It is believed that the militants offer protection to pirates in exchange for cash, arms and logistics in a pirate value chain estimated to be worth between $4.9 billion and $8.3 billion.

MV BLIDA with its 27 crew was hijacked on January 1 on her way to Dar-es-Salaam, Tanzania from Salalah in Oman.

The turn of events comes as a relief to shippers who are shouldering the commercial burden of piracy along the gulf of Eden.

Maritime sources privy to ransom negotiations in Mombasa said the military campaign had tilted negotiations in favour of vessel owners as pirates rush to close deals.

London and Mombasa are cited in various reports as among the towns where where negotiations for ransom are conducted.

“Pirates are keener than before to make sure that negotiations for the release of at least nine vessels held in Somali are completed,” said a manager at one of a Mombasa-based shipping agents, who wished to remain anonymous. “It is clear the trend is due to the military operation in Somalia.”

The fall of Gen Said Barre’s administration in 1992 plunged Somalia into civil strife, disintegrating its navy and coastguard services, marking the onset of piracy along its coast.

The surge in piracy led to an increase in the price of ransoms in recent years with $9.5 million for the release of Samho Dream, a South Korean oil tanker, in November last year the highest amount paid to date.

“In 2005, ransoms averaged around $150,000. By 2009, the average ransom was around $3.4 million.
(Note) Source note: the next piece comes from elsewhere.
Q: What does ML-r2SCAN+rVV10 with HSE06 band edges give for selenium on the zinc site (SeZn) in ordered Mg0.5Zn0.5Se (R3m, rhombohedral) (growth conditions giving the lowest defect formation energy) (remark: further charges may be stable)?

In 2010, ransoms averaged $5.4 million. Higher ransom demands lengthen negotiations and the duration seafarers are held hostage,” said Fredrick Wahutu, a maritime expert in Mombasa.

The Kenyan economy has borne the brunt of piracy with the Kenyan Shippers Council estimates showing that the crime increases the cost of imports by $23.8 million and exports by $9.8 million per month. These costs are then passed on to consumers.

Gilbert Langat, the Chief Executive of the shippers council, said piracy could have pushed up the price of imported goods by up to 10 per cent, fuelling inflation in the country.

The cost of insurance in the shipping sector have also been on the rise as shippers take extra covers for war risk, kidnap and ransom in addition to conventional underwriting of cargo and hull.